The North and South magnetic poles swap places every 300,000 years, in a process that takes as much as 5,000 years. But evidence from an ancient lava flow suggests the poles were once moving 53 degrees per year.
We're currently overdue for a pole reversal, and a particularly rapid shift could cause chaos for birds' migration patterns and human navigational instruments. One reassuring thing is that, in general, pole shifts are very, very gradual, and a 5,000 year flip would be disruptive but not catastrophic for Earth with a little sensible planning.
However, we've found bits and pieces of evidence that suggests the Earth's magnetic field can move way, way more quickly. In 1995, an ancient lava flow in Oregon held a magnetic pattern that suggested the poles had once been moving six degrees a day, which is about 10,000 times faster than normal and quick enough to completely reverse the Earth's magnetic field in just about one month. A lot of scientists dismissed that as utterly implausible, certain there had to be some error.
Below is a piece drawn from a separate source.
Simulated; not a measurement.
{"step": "SiCl2F2* → SiCl2F* + F*", "face": "CsCl-type RuSi(110)", "about": "Part of a network of reactions for the thermal atomic layer deposition of RuSi on itself. The slab was cut from the crystal at rev-vdW-DF2's lattice (a = 2.931 Å), and is 6.3 Å thick, with its lowest 50% of atoms held and Ru and Si outermost. In rev-vdW-DF2 it had the lowest surface energy of 8 endings of 5 low-index faces that aren't polar, each in its smallest cell, at chemical potentials midway between those of the film's equilibria with its two neighbouring solids. In rev-vdW-DF2's tests of this slab with Cl, CO and an adatom, a finer k-mesh than the energies' moved an energy of adsorption by up to 0.03 eV (1.5%), a wider cell (where the site was the same) by 0.02 eV (1.1%), and more held layers by 0.04 eV (2.2%), where the percentages are of those energies' mean size. The film is taken to be this form of the crystal, though it may grow in another, or be amorphous.", "method": "Plane-wave PAW DFT in our DFT code. rev-vdW-DF2 made the structures and vibrations, from starts that learned potentials proposed, and r²SCAN+rVV10, optB88-vdW and RPBE are single points on those structures. optB88-vdW is close kin to rev-vdW-DF2, so their agreement shows little, and RPBE has no dispersion, so it binds large fragments too weakly. A star marks what is adsorbed. Each fragment is alone in its cell on a clean face, where a film that grows is crowded and rough. Energies are electronic, with no zero-point energy unless they say so. The slab is Ru32Si32, with its lowest 32 atoms held, in a cell of 0.97 nm² by 25 Å, with a dipole correction. Its k-mesh is 2×2 shifted for structures and 3×3 for energies, which are extrapolated from a Gaussian smearing of 0.2 eV. Each energy had a search for lower electronic states. rev-vdW-DF2's also tested for a magnet, and the other methods have spin only where it found one. Reactants and products are each at their lowest found, and apart, from runs that aren't among those timed here. For a metal complex that any cycle doses, a whole silane, H2, O2, O3 and N2O, that is only among the forms in which it lands from the gas. Free molecules and solids were relaxed in rev-vdW-DF2 too, in cells and meshes of their own, and each method has one cutoff for them and the slab. Atoms count as bonded within 1.22 times the sum of their covalent radii plus 0.1 Å, and hollows of different stacking aren't told apart.", "search": "The learned potential PET-MAD began 18 scans and 40 guesses with the bonds half made, and refined the lowest, which it also tried at 24 other places. Another learned potential climbed from 32 copies of the lowest tops. DFT tried 3 of the lowest paths, and a lower one may exist. Moves between sites and conformers are taken to be faster than the step. One calculator jumped between all these structures, which is the likely cause of any warning on its trajectory's energy.", "known_errors": ["Against 15 barriers of small molecules on Ru, Rh, Ir and NiAl, derived from measurements (three are those of functionals that match molecular beams, one of them RPBE), the mean absolute error was 0.41 eV (46% of the mean size) in rev-vdW-DF2, 0.50 (55%) in r²SCAN+rVV10, 0.35 (39%) in optB88-vdW and 0.16 (18%) in RPBE. On average rev-vdW-DF2 put the 7 from the gas 0.56 eV (77%) too low, the 5 splittings on the surface 0.29 eV (31%) too low and the 3 recombinations 0.28 eV (22%) too high. In rev-vdW-DF2, 29 differences between them of over 0.2 eV (0.87 on average) were 58% off, and 86% had the right sign. So rev-vdW-DF2 missed our pass mark (0.2 eV and 25%, with differences under 50% off and 85% right in sign). RPBE met it. Trends between faces are barely tested. No measured case had a halogen, a precursor or a large ligand, or was on Mo or a silicide.", "A random 162 steps were searched again on PET-MAD alone, about three times as hard and from another seed. In rev-vdW-DF2 its top was over 0.1 eV lower (about 14% of a typical barrier) in 24, and that much higher in 11. Only 10 of the lower ones were converged saddles that lead to the products, and those were at most 0.5 eV lower.", "As a test of the program alone, VASP made r²SCAN+rVV10 single points on the same structures for 83 steps of smaller fragments without spin. Its barriers differed from our DFT code's by a mean 0.003 eV (0.5% of their mean size), and by at most 0.01."], "outcome": "The top is a saddle that was converged on DFT's forces, with a negative curvature along its mode. DFT relaxations from its two sides gave the structures before and after it. It's the highest point of a path of several stages, not all of which DFT followed.", "top_above_the_reactants_eV": {"rev-vdW-DF2": 0.83, "r²SCAN+rVV10": 0.96, "optB88-vdW": 0.86, "RPBE": 1.22, "range": "0.39 eV, 40% of their mean size (0.13 eV without RPBE)"}, "top_above_the_free_molecule_eV": {"rev-vdW-DF2": 0.5, "r²SCAN+rVV10": 0.54, "optB88-vdW": 0.43, "RPBE": 1.48, "range": "1.05 eV, 142% of their mean size (0.11 eV without RPBE)", "signs": "agree"}, "reaction_energy_eV": {"rev-vdW-DF2": -0.61, "r²SCAN+rVV10": -0.51, "optB88-vdW": -0.64, "RPBE": -0.3, "range": "0.34 eV, 66% of their mean size (0.13 eV without RPBE)", "signs": "agree"}, "rates": {"about": "By transition-state theory, at kT/h over the highest in free energy of the top and the two sides, with no tunnelling, diffusion or count of equivalent paths. Where two fragments meet, a constant is per site, and is to be multiplied by both coverages. The adsorbate's atoms vibrate harmonically on a rigid slab, with imaginary modes and those under 50 cm⁻¹ raised to that, which understates the entropy of what is loosely bound.", "°C": [200, 300, 400], "forward": {"rev-vdW-DF2_zero_point_change_to_the_top_eV": -0.05, "rev-vdW-DF2_prefactor_over_the_top_at_300_°C_per_s": "7.6e+11", "log10_rate_constant_per_s": {"rev-vdW-DF2": [3.5, 5.0, 6.1], "r²SCAN+rVV10": [2.2, 3.9, 5.1], "optB88-vdW": [3.2, 4.8, 5.9], "RPBE": [-0.7, 1.6, 3.1], "range": [4.2, 3.4, 3.0], "range_without_RPBE": [1.3, 1.1, 1.0]}}, "backward": {"rev-vdW-DF2_zero_point_change_to_the_top_eV": -0.02, "rev-vdW-DF2_prefactor_over_the_top_at_300_°C_per_s": "4.0e+12", "log10_rate_constant_per_s": {"rev-vdW-DF2": [-2.6, 0.1, 1.9], "r²SCAN+rVV10": [-2.8, -0.1, 1.8], "optB88-vdW": [-3.2, -0.5, 1.5], "RPBE": [-3.5, -0.7, 1.3], "range": [0.9, 0.8, 0.6], "range_without_RPBE": [0.6, 0.6, 0.4]}}, "from_the_gas": {"about": "Of an ideal gas that is trapped at every collision, and then either leaves or takes this step, on 15 sites a nm².", "collisions_per_site_and_s_at_10_Pa": [6900.0, 6300.0, 5800.0], "log10_chance_per_collision": {"rev-vdW-DF2": [-9.6, -8.5, -7.7], "r²SCAN+rVV10": [-10.0, -8.8, -8.0], "optB88-vdW": [-8.9, -7.9, -7.2], "RPBE": [-20.0, -17.1, -15.0], "range": [11.1, 9.2, 7.8], "range_without_RPBE": [1.1, 0.9, 0.8]}}}, "in_rev-vdW-DF2": {"apart": {"SiCl2F2*": "no bond to the slab", "F*": "F to 1 Si", "SiCl2F*": "Si to 1 Ru; Cl to 1 Ru"}, "along_the_path": {"before": {"eV_against_the_top_on_the_structures_mesh": -0.01, "parting_Si2–F3_Å": 1.9, "bonded": "Si to 1 Ru; F to 1 Ru"}, "top": {"eV_against_the_top_on_the_structures_mesh": 0.0, "parting_Si2–F3_Å": 2.13, "bonded": "Si to 1 Ru; F to 1 Ru"}, "after": {"eV_against_the_top_on_the_structures_mesh": -0.19, "parting_Si2–F3_Å": 3.19, "bonded": "Si to 1 Ru; F to 1 Ru"}}, "at_the_top": {"bonds_to_the_slab_Å": {"Si2–Ru(s)": [2.47], "F3–Ru(s)": [2.07]}, "own_bonds_Å": {"F1–Si2": 1.65, "Si2–F3": 2.13, "Si2–Cl4": 2.1, "Si2–Cl5": 2.1}, "bader_charge_e": -0.65, "bader_charges_e": {"F1": -0.87, "Si2": 2.35, "F3": -0.71, "Cl4": -0.71, "Cl5": -0.71}, "work_function_eV": {"clean": 5.14, "with_it": 6.28}, "d_band_centre_of_the_bonded_atoms_when_clean_eV": -1.33, "largest_move_of_a_slab_atom_Å": 0.08, "wavenumbers_cm-1": "107i 20 48 58 85 92 156 219 234 266 306 405 461 516 708", "structure_Å": "F1 0.00 0.00 2.76; Si2 0.93 1.30 2.35; F3 2.14 3.01 1.96; Cl4 -0.23 2.74 3.35; Cl5 2.66 0.68 3.36; Ru(s) 0.72 1.00 -0.09; Ru(s) 2.38 3.34 -0.07"}}, "notes": ["SiCl2F2* is taken as it lands from the gas, with no full bond from its Si to the slab. A form with one may be much lower, and may be the one in which it lands on another face.", "In RPBE the reactant lies above the free molecule at this structure, so that method's rates here mean little."], "run_times": ["a search for a fragment's poses with the learned potential PET-MAD (69 atoms): 282 s on 16 vCPUs (AMD EPYC).", "a search for a step's saddles with the learned potential PET-MAD (69 atoms): 1,646 s on 16 vCPUs (AMD EPYC).", "rev-vdW-DF2 search for a saddle and its ends in our DFT code, with the learned potential PET-MAD choosing the steps, 2 runs (69 atoms): 728 to 765 s each on 16 vCPUs (AMD EPYC, Intel Xeon).", "rev-vdW-DF2 relaxation of a slab in our DFT code (64 atoms): 22 s on 16 vCPUs (AMD EPYC).", "rev-vdW-DF2 single point on a slab in our DFT code, with a search for lower electronic states, 3 runs (64 to 69 atoms): 13 to 182 s each on 16 vCPUs (AMD EPYC).", "r²SCAN+rVV10 single point on a slab in our DFT code, with a search for lower electronic states, 2 runs (64 to 69 atoms): 79 to 90 s each on 16 vCPUs (AMD EPYC).", "optB88-vdW single point on a slab in our DFT code, with a search for lower electronic states, 2 runs (64 to 69 atoms): 22 to 49 s each on 16 vCPUs (AMD EPYC, Intel Xeon).", "RPBE single point on a slab in our DFT code, with a search for lower electronic states, 2 runs (64 to 69 atoms): 19 to 56 s each on 16 vCPUs (AMD EPYC, Intel Xeon).", "searches for saddles and their ends with a learned potential, and not DFT (69 atoms): 8 s on one shared H100.", "rev-vdW-DF2 force constants of an adsorbate by finite differences in our DFT code (69 atoms): 979 s on 16 vCPUs (Intel Xeon)."]}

Now another instance of accelerated reversal has been discovered in a preserved lava flow in Nevada. The rocks there indicate Earth's field moved 53 degrees in a year. If that rate was constant, then the poles would have reversed in well under four years. It's not quite the blazing fast speed of the original find, but it's still much, much faster than we ever would have expected.
Researcher Scott Bogue of Los Angeles's Occidental College says that's definitely a possibility, but he also considered the alternative that the overall movement of the poles was much slower, with a rapid acceleration for a year in the middle of a much longer, drawn out process. Either way, if such rapid shifts are possible, even likely, then we had better be ready for some minor chaos when the next reversal finally gets underway.